# Exercise
Output exactly the lines below, starting with the line that has "functional: DFT (PBEsol)" and going on through the line that has "electrons' mean free path at 300 K: 5.394 nm", both included, and no other lines.
**** Available data
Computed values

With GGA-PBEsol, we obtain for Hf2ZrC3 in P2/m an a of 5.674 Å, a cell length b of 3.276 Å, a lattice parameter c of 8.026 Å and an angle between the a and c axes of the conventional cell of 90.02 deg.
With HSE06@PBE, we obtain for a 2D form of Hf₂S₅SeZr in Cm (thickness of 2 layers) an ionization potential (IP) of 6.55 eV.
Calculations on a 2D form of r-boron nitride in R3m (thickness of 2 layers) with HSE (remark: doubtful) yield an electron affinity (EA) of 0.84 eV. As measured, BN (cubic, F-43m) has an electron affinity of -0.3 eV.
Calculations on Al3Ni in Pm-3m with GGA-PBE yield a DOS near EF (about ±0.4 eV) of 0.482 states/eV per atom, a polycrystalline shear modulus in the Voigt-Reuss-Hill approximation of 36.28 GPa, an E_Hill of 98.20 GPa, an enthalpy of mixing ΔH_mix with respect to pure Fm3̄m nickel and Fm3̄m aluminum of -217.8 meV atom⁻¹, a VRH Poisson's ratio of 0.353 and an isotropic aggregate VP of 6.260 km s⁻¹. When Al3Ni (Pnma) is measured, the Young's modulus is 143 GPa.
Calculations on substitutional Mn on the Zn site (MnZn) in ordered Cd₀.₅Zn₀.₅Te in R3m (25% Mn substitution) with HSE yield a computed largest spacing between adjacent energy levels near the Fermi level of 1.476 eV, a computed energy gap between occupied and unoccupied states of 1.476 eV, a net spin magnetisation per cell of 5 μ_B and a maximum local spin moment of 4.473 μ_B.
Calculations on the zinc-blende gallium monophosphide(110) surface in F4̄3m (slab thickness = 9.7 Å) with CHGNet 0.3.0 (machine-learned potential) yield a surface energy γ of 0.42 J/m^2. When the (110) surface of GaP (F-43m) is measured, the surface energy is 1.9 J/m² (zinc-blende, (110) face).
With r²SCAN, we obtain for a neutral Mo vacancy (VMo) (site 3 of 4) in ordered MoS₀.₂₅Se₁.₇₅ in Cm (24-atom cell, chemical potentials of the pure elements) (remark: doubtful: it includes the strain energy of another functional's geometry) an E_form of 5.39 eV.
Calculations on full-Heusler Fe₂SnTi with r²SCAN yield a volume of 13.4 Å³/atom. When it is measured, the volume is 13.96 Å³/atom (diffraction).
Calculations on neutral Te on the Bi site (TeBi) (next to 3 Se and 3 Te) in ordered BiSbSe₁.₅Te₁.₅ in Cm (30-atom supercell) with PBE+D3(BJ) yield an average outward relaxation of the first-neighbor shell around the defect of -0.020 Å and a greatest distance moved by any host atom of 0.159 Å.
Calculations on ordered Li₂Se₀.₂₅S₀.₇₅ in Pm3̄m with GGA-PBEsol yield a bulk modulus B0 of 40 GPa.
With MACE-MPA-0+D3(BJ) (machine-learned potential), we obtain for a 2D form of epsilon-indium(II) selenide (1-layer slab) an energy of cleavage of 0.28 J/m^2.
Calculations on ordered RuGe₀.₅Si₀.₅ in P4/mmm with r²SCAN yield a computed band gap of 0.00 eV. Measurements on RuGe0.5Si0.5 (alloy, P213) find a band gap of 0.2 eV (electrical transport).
********
**** Available data
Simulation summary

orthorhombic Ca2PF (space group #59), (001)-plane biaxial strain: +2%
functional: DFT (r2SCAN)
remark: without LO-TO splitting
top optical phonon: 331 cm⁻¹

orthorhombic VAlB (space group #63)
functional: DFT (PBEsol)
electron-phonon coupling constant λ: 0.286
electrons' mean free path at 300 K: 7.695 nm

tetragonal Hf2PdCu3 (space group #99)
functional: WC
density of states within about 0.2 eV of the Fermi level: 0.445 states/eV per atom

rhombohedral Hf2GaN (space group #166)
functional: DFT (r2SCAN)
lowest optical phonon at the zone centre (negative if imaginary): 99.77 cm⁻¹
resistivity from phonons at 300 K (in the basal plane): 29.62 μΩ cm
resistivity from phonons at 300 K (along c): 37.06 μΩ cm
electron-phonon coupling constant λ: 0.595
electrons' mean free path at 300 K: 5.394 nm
********
**** Available data
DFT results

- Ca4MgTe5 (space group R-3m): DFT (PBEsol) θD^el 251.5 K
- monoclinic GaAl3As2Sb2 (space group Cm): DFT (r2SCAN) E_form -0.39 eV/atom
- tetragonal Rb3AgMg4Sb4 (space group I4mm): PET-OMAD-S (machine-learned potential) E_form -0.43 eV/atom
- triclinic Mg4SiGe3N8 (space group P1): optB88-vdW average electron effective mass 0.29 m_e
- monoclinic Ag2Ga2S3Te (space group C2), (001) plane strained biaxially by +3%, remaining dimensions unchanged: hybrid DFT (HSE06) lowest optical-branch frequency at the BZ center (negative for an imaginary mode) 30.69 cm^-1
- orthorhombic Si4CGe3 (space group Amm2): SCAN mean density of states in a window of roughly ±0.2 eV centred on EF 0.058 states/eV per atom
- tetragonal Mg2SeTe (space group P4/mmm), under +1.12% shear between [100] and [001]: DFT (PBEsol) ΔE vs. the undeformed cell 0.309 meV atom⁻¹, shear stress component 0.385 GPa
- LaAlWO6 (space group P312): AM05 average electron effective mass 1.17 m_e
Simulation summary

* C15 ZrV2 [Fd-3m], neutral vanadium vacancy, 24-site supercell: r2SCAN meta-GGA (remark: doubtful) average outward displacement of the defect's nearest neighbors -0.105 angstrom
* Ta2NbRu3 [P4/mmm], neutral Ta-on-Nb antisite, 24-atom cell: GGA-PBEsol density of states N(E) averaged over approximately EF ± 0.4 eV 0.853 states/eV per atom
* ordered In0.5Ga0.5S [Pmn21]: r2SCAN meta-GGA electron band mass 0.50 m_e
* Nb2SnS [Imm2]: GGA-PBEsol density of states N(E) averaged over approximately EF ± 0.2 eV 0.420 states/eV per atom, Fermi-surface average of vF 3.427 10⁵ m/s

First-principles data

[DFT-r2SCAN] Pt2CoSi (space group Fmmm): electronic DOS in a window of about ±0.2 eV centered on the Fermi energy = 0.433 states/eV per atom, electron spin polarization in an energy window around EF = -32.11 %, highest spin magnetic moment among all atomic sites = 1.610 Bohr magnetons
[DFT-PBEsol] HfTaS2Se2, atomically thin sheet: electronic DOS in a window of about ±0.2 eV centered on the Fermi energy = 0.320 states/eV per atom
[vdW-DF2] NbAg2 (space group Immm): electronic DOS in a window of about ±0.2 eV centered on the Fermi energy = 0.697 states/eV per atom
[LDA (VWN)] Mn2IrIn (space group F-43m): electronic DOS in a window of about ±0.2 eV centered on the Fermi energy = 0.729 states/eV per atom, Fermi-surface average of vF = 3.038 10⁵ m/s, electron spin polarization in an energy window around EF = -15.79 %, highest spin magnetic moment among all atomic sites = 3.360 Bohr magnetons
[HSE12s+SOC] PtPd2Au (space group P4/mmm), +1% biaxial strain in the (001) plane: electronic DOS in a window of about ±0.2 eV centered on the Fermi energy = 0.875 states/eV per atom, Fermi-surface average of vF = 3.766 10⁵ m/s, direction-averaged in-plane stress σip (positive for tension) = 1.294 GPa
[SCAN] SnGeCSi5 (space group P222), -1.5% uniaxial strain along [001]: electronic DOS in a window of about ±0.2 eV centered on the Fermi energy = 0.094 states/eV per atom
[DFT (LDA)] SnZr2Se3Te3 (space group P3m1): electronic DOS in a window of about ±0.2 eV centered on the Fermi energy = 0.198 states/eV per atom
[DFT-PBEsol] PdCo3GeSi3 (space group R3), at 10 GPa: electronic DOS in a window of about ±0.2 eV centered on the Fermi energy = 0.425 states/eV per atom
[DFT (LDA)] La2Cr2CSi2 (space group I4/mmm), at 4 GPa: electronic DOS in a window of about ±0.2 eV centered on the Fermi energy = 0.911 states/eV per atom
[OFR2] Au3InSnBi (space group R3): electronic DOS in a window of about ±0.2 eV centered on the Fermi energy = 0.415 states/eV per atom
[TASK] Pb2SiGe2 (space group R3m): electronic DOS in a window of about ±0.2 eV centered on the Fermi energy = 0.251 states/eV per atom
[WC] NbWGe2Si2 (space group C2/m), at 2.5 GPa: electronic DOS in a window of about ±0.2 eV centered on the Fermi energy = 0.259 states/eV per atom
********
# Exercise solution
functional: DFT (PBEsol)
electron-phonon coupling constant λ: 0.286
electrons' mean free path at 300 K: 7.695 nm

tetragonal Hf2PdCu3 (space group #99)
functional: WC
density of states within about 0.2 eV of the Fermi level: 0.445 states/eV per atom

rhombohedral Hf2GaN (space group #166)
functional: DFT (r2SCAN)
lowest optical phonon at the zone centre (negative if imaginary): 99.77 cm⁻¹
resistivity from phonons at 300 K (in the basal plane): 29.62 μΩ cm
resistivity from phonons at 300 K (along c): 37.06 μΩ cm
electron-phonon coupling constant λ: 0.595
electrons' mean free path at 300 K: 5.394 nm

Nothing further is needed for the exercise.